WHAT YOU ARE ASKED TO DO :: Using the forum post on racing two threads in R, state what the polling_period argument measures.

EXTRACTED TEXT ::
I would like to race two threads in order to create a tibble with column names p1,p2,algorithm_name,cpu_time,killed
. Sometimes algorithm1 takes 10s while algorithm2 takes 1s or vice versa. It is enough to know that the slower one takes >2x time. The remaining 8s would be better spent on other points in the p1,p2 space.
It looks like I could use mcfork, mcexit, readChildren and mckill to do it. But I'm having trouble starting a single thread:
p <- parallel:::mcfork()
if ("childProcess" %in% class(p)) {
parallel:::mcexit(send = 5)
}
parallel:::readChildren()
On my R 4.3.1 ubuntu 20.04 the above code has an error > Error in parallel:::mcexit(send = 5) : 'mcexit' can only be used in a child process
. I'm already trying to do that.
Edit: I have a solution with mcparallel, mccollect, mckill
# race(fs, x) races the functions in fs on the data in x. fs can either be a
# list of functions with names, or a list of strings which must be the names of
# functions. In other words, do.call(fs[i], x)
#
# Losers of the race are disqualified if they take 1+disqualifiation times
# the winner's time.
#
# polling_period is the time in seconds to wait between checking for the winner.
#
# the result is a tibble with columns
#
# > # A tibble: 2 × 4
# > f elapsed crashed killed
# > <chr> <dbl> <lgl> <lgl>
# > 1 closest_pairs_hash 0.0490 FALSE FALSE
# > 2 closest_pairs_emst 0.0588 FALSE TRUE
race <- function(fs, x, polling_period=0.05, disqualification = 0.2) {
do.call(assert_that,c(is.character(fs) || is.list(fs),
is.list(x),
imap(fs, ~ { is.character(.y) && (is.function(.x) || exists(.x, mode="function")) ||
is.character(.x) && exists(.x, mode="function") } )))

RECORDS SUPPLIED ::

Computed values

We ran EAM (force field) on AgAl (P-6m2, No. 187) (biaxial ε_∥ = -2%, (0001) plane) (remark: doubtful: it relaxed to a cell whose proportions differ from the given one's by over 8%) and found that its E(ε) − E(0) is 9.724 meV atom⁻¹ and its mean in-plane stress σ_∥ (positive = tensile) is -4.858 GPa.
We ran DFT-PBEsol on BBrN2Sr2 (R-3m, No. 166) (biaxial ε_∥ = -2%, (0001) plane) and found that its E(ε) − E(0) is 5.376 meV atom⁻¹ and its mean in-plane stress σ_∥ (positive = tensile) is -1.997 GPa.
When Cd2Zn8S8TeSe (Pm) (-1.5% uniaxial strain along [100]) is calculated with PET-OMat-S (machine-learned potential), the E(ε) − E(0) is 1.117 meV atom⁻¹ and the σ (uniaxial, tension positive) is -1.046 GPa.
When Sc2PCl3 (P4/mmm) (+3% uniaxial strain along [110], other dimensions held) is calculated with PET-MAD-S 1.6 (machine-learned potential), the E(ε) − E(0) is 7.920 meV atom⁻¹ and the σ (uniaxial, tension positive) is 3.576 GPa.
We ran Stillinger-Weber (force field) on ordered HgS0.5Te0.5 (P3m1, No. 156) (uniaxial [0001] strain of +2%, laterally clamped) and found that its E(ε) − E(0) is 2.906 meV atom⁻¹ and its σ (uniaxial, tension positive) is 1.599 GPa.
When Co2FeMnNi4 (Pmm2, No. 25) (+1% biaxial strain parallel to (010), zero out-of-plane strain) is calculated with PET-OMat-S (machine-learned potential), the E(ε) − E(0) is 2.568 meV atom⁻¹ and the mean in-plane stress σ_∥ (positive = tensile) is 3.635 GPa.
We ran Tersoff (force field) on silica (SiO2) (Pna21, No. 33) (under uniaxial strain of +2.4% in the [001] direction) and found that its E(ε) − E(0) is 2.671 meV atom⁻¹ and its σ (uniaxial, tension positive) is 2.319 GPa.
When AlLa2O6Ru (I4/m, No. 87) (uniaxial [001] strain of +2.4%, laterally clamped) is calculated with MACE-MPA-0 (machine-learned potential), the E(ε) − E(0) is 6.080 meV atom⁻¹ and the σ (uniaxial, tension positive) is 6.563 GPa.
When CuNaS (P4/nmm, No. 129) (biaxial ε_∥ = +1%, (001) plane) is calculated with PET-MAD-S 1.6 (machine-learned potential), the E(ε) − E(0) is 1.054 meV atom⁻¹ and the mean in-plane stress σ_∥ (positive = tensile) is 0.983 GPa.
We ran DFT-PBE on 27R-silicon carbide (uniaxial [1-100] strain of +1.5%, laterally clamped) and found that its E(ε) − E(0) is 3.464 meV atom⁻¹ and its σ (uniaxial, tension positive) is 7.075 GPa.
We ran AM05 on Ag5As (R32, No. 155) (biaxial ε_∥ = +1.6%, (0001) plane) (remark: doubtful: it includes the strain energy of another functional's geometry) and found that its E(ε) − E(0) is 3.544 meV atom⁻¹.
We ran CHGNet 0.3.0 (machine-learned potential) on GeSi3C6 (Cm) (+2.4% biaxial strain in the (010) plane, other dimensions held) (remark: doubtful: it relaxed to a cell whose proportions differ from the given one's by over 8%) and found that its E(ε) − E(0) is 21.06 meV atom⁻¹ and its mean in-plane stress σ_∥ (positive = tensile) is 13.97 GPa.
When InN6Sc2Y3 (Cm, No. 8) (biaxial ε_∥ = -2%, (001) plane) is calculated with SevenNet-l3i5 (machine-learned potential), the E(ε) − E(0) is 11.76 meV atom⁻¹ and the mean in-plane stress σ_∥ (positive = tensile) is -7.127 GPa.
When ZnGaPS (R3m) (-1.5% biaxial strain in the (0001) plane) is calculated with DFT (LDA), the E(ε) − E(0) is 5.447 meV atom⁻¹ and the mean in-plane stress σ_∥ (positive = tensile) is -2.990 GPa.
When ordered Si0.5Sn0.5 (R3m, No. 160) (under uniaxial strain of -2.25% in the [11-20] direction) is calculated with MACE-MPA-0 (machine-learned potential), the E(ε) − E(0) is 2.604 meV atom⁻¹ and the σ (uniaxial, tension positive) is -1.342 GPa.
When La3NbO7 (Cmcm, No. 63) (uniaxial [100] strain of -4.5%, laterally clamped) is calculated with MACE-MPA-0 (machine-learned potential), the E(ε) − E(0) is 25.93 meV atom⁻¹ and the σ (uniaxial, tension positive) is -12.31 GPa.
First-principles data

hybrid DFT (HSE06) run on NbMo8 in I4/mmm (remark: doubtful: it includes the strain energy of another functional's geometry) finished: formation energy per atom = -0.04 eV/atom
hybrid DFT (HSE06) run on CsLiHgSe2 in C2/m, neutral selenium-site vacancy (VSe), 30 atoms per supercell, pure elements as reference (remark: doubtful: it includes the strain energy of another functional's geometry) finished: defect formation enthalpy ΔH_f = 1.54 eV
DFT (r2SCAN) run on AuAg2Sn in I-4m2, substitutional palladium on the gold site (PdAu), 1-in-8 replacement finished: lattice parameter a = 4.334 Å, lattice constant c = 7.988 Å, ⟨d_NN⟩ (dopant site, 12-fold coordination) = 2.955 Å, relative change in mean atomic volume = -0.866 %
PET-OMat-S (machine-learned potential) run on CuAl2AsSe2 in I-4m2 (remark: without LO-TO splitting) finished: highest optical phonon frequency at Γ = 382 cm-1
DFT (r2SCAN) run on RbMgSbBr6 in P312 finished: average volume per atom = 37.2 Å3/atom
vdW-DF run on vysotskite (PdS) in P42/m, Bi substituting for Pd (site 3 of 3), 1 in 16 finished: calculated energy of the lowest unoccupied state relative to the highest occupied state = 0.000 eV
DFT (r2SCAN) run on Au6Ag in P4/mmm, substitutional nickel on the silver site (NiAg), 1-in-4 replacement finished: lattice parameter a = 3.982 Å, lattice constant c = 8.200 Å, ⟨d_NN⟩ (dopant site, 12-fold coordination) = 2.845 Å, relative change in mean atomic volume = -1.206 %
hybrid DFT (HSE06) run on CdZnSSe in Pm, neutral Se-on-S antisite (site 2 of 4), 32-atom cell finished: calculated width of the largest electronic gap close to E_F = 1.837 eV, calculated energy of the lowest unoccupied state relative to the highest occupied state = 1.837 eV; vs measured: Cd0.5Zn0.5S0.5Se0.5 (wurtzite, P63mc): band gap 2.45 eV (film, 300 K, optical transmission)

--

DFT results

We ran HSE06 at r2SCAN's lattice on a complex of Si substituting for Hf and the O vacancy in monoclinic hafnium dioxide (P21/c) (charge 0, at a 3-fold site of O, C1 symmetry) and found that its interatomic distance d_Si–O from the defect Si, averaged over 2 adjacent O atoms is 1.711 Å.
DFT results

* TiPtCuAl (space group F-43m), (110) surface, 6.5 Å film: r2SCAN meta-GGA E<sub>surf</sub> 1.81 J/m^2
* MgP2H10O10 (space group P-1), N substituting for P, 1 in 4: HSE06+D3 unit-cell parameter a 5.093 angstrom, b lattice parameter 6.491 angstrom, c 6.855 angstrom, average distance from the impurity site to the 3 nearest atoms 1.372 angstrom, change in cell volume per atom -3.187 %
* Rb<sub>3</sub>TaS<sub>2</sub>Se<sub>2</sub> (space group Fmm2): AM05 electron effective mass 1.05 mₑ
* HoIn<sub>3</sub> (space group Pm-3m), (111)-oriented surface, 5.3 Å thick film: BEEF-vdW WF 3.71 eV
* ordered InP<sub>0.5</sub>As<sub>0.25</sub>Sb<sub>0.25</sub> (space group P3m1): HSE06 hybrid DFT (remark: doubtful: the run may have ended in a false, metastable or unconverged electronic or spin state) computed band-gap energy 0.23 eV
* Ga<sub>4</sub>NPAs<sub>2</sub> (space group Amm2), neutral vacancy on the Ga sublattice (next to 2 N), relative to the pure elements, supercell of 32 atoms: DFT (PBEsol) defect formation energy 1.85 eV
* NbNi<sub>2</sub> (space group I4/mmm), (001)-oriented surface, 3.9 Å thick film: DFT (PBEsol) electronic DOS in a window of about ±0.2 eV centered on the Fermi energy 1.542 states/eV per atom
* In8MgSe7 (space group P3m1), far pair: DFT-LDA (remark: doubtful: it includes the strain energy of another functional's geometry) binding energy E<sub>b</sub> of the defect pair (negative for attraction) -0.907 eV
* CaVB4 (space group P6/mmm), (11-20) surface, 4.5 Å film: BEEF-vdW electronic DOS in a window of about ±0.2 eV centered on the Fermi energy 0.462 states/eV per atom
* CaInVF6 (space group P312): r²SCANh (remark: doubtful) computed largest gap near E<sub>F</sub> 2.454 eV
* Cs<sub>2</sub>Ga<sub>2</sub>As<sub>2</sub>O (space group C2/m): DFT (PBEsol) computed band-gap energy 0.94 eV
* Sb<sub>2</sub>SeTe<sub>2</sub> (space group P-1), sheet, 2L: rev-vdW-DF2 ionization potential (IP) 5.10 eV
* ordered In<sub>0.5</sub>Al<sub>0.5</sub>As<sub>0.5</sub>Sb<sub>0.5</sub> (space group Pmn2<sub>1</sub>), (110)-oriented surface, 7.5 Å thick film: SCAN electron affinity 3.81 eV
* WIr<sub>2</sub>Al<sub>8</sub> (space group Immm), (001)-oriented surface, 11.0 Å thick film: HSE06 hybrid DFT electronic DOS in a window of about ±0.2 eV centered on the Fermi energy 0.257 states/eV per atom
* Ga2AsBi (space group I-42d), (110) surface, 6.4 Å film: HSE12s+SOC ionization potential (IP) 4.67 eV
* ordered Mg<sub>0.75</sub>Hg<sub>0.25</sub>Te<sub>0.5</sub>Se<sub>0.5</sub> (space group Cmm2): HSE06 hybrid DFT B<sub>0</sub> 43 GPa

RESPONSE AREA :: The time in seconds to wait between checking for the winner.